Self-referential art tells small truths, at best, and then only beneath the obscurity of larger lies. There is really only one large lie and it is that there is no such thing as truth.
When a musical note is sung or played, it quickly passes away. The sound is no longer heard, but it has an effect on the mind and heart of the one who hears. St. Augustine writes, “The sound of my voice brings the meaning of a word to you and then passes away. The word which the sound has brought to you is now in your heart, and yet it is still also in mine.”

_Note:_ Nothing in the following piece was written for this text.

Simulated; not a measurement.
{"material": "amorphous Sb₉Ge₆S₇₉Se₆", "family": "infrared chalcogenide glasses", "design": {"base": "S", "second": "Sb", "second_percent": 9, "third": "Se", "third_percent": 6, "fourth": "Ge", "fourth_percent": 6}, "nominal_atomic_percent": {"Ge": 6.0, "S": 79.0, "Sb": 9.0, "Se": 6.0}, "method": "One cell of this glass, which learned potentials quenched from the melt and DFT then relaxed. One cell's values scatter about the glass's. The melts were cooled under a load, which was chosen to bring six trial glasses near their measured densities. So fast a quench leaves more disorder than a real glass has, and the composition may really crystallise or unmix. VASP then calculated the cells in r²SCAN+rVV10 at one k-point, without spin. A cell counts as relaxed if no force is over 0.15 eV/Å. A learned potential proposes how the ions follow a strain or a field, and directions in which it slides are pinned. That can leave one cell's modulus a fifth too high. The moduli are Voigt's averages, an upper bound. Neighbours are counted within 0.4 Å of the sum of their covalent radii but not across four-membered rings, and their means are over the atoms. The mean bond length averages each kind of bond's median. The formation energy is from the elements' crystals and molecules, whose runs had their own cutoff and k-meshes, with no correction. The electrons' responses are plain r²SCAN's. The spectrum is of independent electrons on a finer mesh, with the empty bands raised by HSE06's shift. Tauc's line is fitted where α is 100,000 to 400,000 per cm. The index is at 1550 nm, from that spectrum alone. The index leaves out the defects' absorption, below the Tauc gap or under 0.25 eV in r²SCAN. A nearly gapless cell's index can be a fifth from the others'.", "check_against_measurements": {"summary": "Against measurements on chalcogenide films and glasses, this method's mean error, and its root-mean-square error in a change, were: density 3% low and 4% (32 cases, and 1 with no value); Young's modulus 14% low and 20% (32 cases); index 7% high and 11% (18 cases); dielectric constant κ 4% high and 24% (8 cases, and 2 with no value); Tauc gap 22% low and 29% (27 cases). Over amorphous materials of all sorts, they were 1% high and 2% for 50 bond lengths, and 1% high and 13% for 53 coordination numbers. Between like materials the Tauc gap did no better than predicting no change. There were too few cases to judge dielectric constant κ. No formation energy or thermal conductivity was compared.", "properties": {"density": {"bar": "met", "least_change_taken_as_resolved": "10%"}, "Young's modulus": {"bar": "missed, with an error in a change of 20%, against a bar of 13% and 44% for predicting no change", "least_change_taken_as_resolved": "22%"}, "refractive index": {"bar": "missed, with an error in a change of 11%, against a bar of 3.5% and 22% for predicting no change", "least_change_taken_as_resolved": "13%"}, "mean bond length": {"bar": "missed, with an error in a change of 2.7% among films, against a bar of 2% and 22% for predicting no change", "least_change_taken_as_resolved": "4%"}, "mean coordination number": {"bar": "missed, with an error in a change of 13% (15% among films), against a bar of 10% and 69% for predicting no change", "least_change_taken_as_resolved": "17%"}}, "failed": {"Tauc gap, between like materials": "an error in a change of 29%, against a bar of 9% and 24% for predicting no change"}}, "atoms_in_the_cell": {"Ge": 6, "S": 81, "Sb": 10, "Se": 6}, "density_g_per_cm3": 2.713, "youngs_modulus_gpa": 11.945, "mean_coordination": 2.194, "mean_bond_length_angstrom": 2.228, "formation_energy_ev_per_atom": -0.016, "bulk_modulus_gpa": 10.081, "shear_modulus_gpa": 4.585, "failures": [], "structure_from_the_learned_potential": {"cubic_cell_side_angstrom": 14.135, "positions_angstrom": {"Ge": [[12.642, 5.119, 13.092], [6.371, 4.582, 0.249], [12.409, 8.432, 14.082], [2.229, 7.374, 4.759], [3.708, 12.287, 9.2], [10.382, 2.965, 11.511]], "S": [[10.95, 11.612, 13.089], [7.737, 0.969, 4.842], [11.364, 4.916, 3.308], [7.592, 6.325, 2.804], [8.93, 0.207, 3.135], [2.01, 11.31, 8.057], [9.52, 4.04, 9.776], [10.677, 4.111, 13.423], [4.518, 5.11, 4.124], [6.153, 8.765, 0.375], [7.456, 12.483, 12.836], [2.617, 11.72, 6.124], [10.482, 14.019, 6.524], [0.08, 3.483, 13.271], [7.403, 9.083, 10.363], [7.789, 4.833, 4.132], [4.899, 13.322, 7.563], [5.886, 0.577, 4.57], [7.654, 6.688, 7.206], [3.436, 5.086, 11.074], [8.422, 7.311, 10.221], [11.433, 11.717, 4.305], [10.624, 0.757, 8.388], [4.765, 10.292, 14.11], [8.594, 13.459, 6.112], [4.257, 2.759, 6.349], [10.455, 7.994, 13.202], [1.199, 8.143, 9.577], [7.567, 8.12, 5.739], [0.726, 5.634, 4.566], [8.231, 5.626, 0.985], [9.168, 10.737, 1.765], [1.413, 0.718, 3.714], [0.422, 2.486, 3.967], [1.225, 9.006, 5.689], [2.018, 9.438, 2.012], [0.183, 12.044, 10.48], [14.074, 1.559, 7.496], [9.82, 3.248, 6.089], [13.51, 6.116, 6.013], [3.366, 13.91, 10.724], [7.458, 1.352, 8.827], [13.413, 11.229, 4.523], [2.862, 3.658, 7.59], [1.772, 12.155, 13.47], [1.721, 4.585, 13.886], [4.623, 5.951, 0.421], [6.318, 11.64, 3.331], [13.961, 13.662, 7.487], [10.659, 10.345, 5.613], [6.845, 4.252, 12.259], [3.553, 3.32, 4.513], [1.862, 0.489, 1.72], [11.465, 2.959, 2.88], [7.526, 10.095, 2.782], [7.048, 9.843, 6.704], [9.278, 7.259, 8.371], [11.017, 8.595, 4.611], [5.105, 9.587, 7.249], [12.82, 0.139, 14.104], [0.144, 5.509, 7.83], [4.097, 6.398, 5.641], [5.818, 2.454, 9.378], [13.014, 12.958, 9.198], [12.257, 2.172, 10.697], [2.057, 5.969, 12.495], [12.524, 9.976, 1.491], [1.783, 6.659, 8.259], [3.326, 3.117, 11.411], [13.615, 8.896, 8.853], [7.082, 13.606, 9.535], [13.631, 9.169, 12.374], [8.641, 1.618, 1.752], [3.107, 7.872, 2.702], [12.578, 2.035, 4.347], [5.621, 2.873, 1.529], [6.76, 1.296, 0.917], [5.395, 7.343, 13.26], [2.652, 11.197, 2.842], [13.164, 6.445, 0.687], [3.249, 13.653, 6.37]], "Sb": [[4.628, 12.136, 1.557], [1.16, 13.862, 11.82], [8.782, 10.385, 13.436], [11.943, 8.338, 10.828], [13.384, 8.892, 3.652], [5.099, 8.603, 9.548], [11.443, 3.166, 8.479], [0.289, 12.766, 1.214], [9.024, 13.241, 11.148], [5.684, 2.136, 11.804]], "Se": [[1.792, 2.127, 8.713], [9.887, 5.127, 5.136], [10.972, 13.25, 0.487], [8.837, 1.369, 12.364], [12.809, 5.873, 10.853], [4.635, 10.82, 10.77]]}}, "structure_relaxed_by_dft": {"cubic_cell_side_angstrom": 14.246, "positions_angstrom": {"Ge": [[12.689, 5.304, 13.142], [6.058, 4.789, 0.294], [12.6, 8.579, 14.236], [2.315, 7.469, 5.041], [3.953, 12.205, 9.306], [10.395, 3.251, 11.436]], "S": [[10.953, 11.495, 13.227], [7.64, 0.894, 4.719], [11.628, 4.4, 3.081], [7.676, 6.392, 2.742], [8.748, 0.116, 3.006], [2.23, 11.168, 8.236], [9.688, 4.25, 9.585], [10.686, 4.352, 13.371], [4.69, 5.158, 4.586], [5.815, 8.777, 0.894], [7.679, 13.024, 13.222], [2.692, 11.621, 6.262], [10.349, 14.031, 6.526], [14.237, 3.665, 13.264], [8.048, 9.408, 10.124], [7.985, 4.868, 3.996], [5.074, 13.231, 7.607], [5.761, 0.543, 4.46], [8.203, 6.771, 7.079], [2.993, 4.659, 10.791], [9.102, 7.65, 9.993], [11.553, 11.793, 4.324], [10.525, 0.694, 8.367], [5.517, 10.649, 0.159], [8.446, 13.562, 6.1], [4.137, 2.553, 6.471], [10.653, 8.248, 13.156], [1.016, 8.233, 9.474], [7.724, 8.199, 5.677], [0.916, 5.692, 4.525], [8.04, 5.737, 0.819], [9.169, 10.927, 1.883], [1.64, 0.705, 3.621], [0.536, 2.326, 4.204], [1.097, 8.992, 5.96], [2.442, 9.558, 2.225], [0.147, 12.009, 10.599], [14.022, 1.267, 7.614], [9.881, 3.207, 5.948], [13.655, 6.164, 5.803], [3.446, 13.874, 10.709], [7.465, 1.466, 8.973], [13.543, 11.342, 4.594], [2.661, 3.43, 7.66], [1.869, 12.265, 13.584], [1.664, 4.749, 13.829], [4.331, 6.055, 0.993], [6.374, 11.574, 3.615], [13.998, 13.479, 7.575], [10.716, 10.444, 5.584], [6.278, 4.595, 12.35], [3.647, 3.379, 4.677], [1.8, 0.677, 1.578], [11.647, 2.418, 3.031], [7.577, 10.113, 2.862], [7.135, 9.875, 6.687], [9.844, 7.515, 8.084], [11.159, 8.652, 4.651], [5.282, 9.535, 7.437], [13.004, 0.009, 13.776], [14.132, 5.515, 7.709], [4.069, 6.409, 6.075], [5.714, 2.401, 9.469], [13.06, 12.882, 9.332], [12.166, 2.152, 10.719], [2.198, 5.96, 12.342], [12.635, 10.095, 1.549], [1.528, 6.521, 8.378], [3.129, 2.862, 11.618], [13.694, 9.037, 8.669], [7.311, 13.793, 9.698], [13.915, 9.249, 12.572], [8.621, 1.67, 1.737], [3.579, 8.291, 3.34], [12.853, 1.767, 4.605], [5.568, 2.991, 1.589], [6.762, 1.518, 0.819], [4.416, 7.644, 13.988], [2.726, 11.493, 2.889], [13.134, 6.536, 0.724], [3.364, 13.527, 6.499]], "Sb": [[4.831, 12.388, 1.83], [1.24, 13.849, 11.817], [8.603, 10.772, 13.683], [12.076, 8.551, 11.096], [13.493, 9.019, 3.731], [5.725, 8.64, 9.745], [11.515, 3.028, 8.417], [0.296, 12.985, 1.095], [9.174, 13.774, 11.413], [5.605, 2.256, 11.923]], "Se": [[1.566, 1.958, 8.81], [10.147, 4.984, 4.876], [10.999, 13.505, 0.003], [8.671, 1.881, 12.328], [12.871, 6.08, 10.923], [4.964, 10.804, 10.93]]}}, "run_times": ["melt and quench on a learned NEP in LAMMPS, and an anneal on PET-MAD-S 1.6, 6 runs (97 to 103 atoms): 975 to 1,247 s each on 4 vCPUs (AMD EPYC).", "r²SCAN+rVV10 relaxation in VASP, 6 runs (97 to 103 atoms): 723 to 2,744 s each on 16 vCPUs (AMD EPYC, Intel Xeon).", "r²SCAN response to a field in VASP, with no result: 128 s on 16 vCPUs (AMD EPYC).", "r²SCAN+rVV10 elastic constants in VASP, 5 runs (97 to 103 atoms): 777 to 1,824 s each on 16 vCPUs (AMD EPYC, Intel Xeon).", "HSE06 levels in VASP, 3 runs (97 to 103 atoms): 206 to 367 s each on 16 vCPUs (AMD EPYC).", "r²SCAN optical spectrum in VASP, 3 runs (97 to 103 atoms): 597 to 794 s each on 16 vCPUs (AMD EPYC).", "r²SCAN response to a field in VASP, 2 runs (102 to 103 atoms): 2,342 to 4,757 s each on 16 vCPUs (AMD EPYC).", "r²SCAN+rVV10 force constants in VASP, with no result: 479 s on 16 vCPUs (AMD EPYC).", "r²SCAN+rVV10 force constants in VASP (103 atoms): 459 s on 16 vCPUs (Intel Xeon)."]}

You view a painting, but you do not have it forever with you. It leaves some effect on your mind or heart. It points to something larger than an artist, or group of artists, or particular artistic movement. You read a book and it has an effect on your mind and heart. It points to something larger than the writer or the cultural milieu the writer works in. Culture itself is dead when it becomes self-referential. Consider the Nazis of the 1930’s and 40’s; great lovers of the symphony and the opera, great thieves of fine art from all over Europe. But their love was for classical forms and not for the truth toward which those forms pointed. Their love was for self and it died with them.
As an artist you have the immense privilege of a gift in the first place. Do not worry about whether it is a modest gift or a grandiose gift. Strive to learn and understand the things that you are able to learn and understand and then strive to let the gift express itself through your hands. If you do that, the gift you have received will be expressed truly. If it is expressed truly, then it is pure gift received and given. Whether it is perceived by others as modest or grandiose is of no importance. To paraphrase St. Paul, what have you received that you were not given? And if it was given to you, why do you act as if you did not receive it?

Are you not thankful to receive gifts and pleased to give them? Be thankful and pleased with what you receive and give.

It is wonderful to stand before nature and contemplate it with the purpose of making a statement about it in paint. But even to say that is duplicitous. We are of nature- we are not separate from it, and we do not invent ourselves or what we observe. There is no possibility of “improving on nature.” We may speak of improving on nature in the sense of “as it were”; but really all we are talking about is composing a picture in our little two dimensional format to communicate the truth of nature. We do not invent that truth, we are witness to it. If we depart from that truth it will be evident, and no improvement. So, if you move a cloud shape in the scene you observe while making your painting to make a better composition, you are not improving on nature, you are composing a picture according to nature using the elements of nature at your disposal. You depart from the truth if you put that cloud shape in a spot where it could not occur in nature; for example, if you put the shape of a cloud that is nearby too close to a horizon which is far away, it will look like it ought to squash that horizon. It will serve you right, because it doesn’t belong there. Observe the truth and respect it.

If you do not think there is such a thing as truth, then why do you stand in front of nature to paint? The moment you stand in front of nature to paint, you claim to be a witness to the truth. So, be a witness.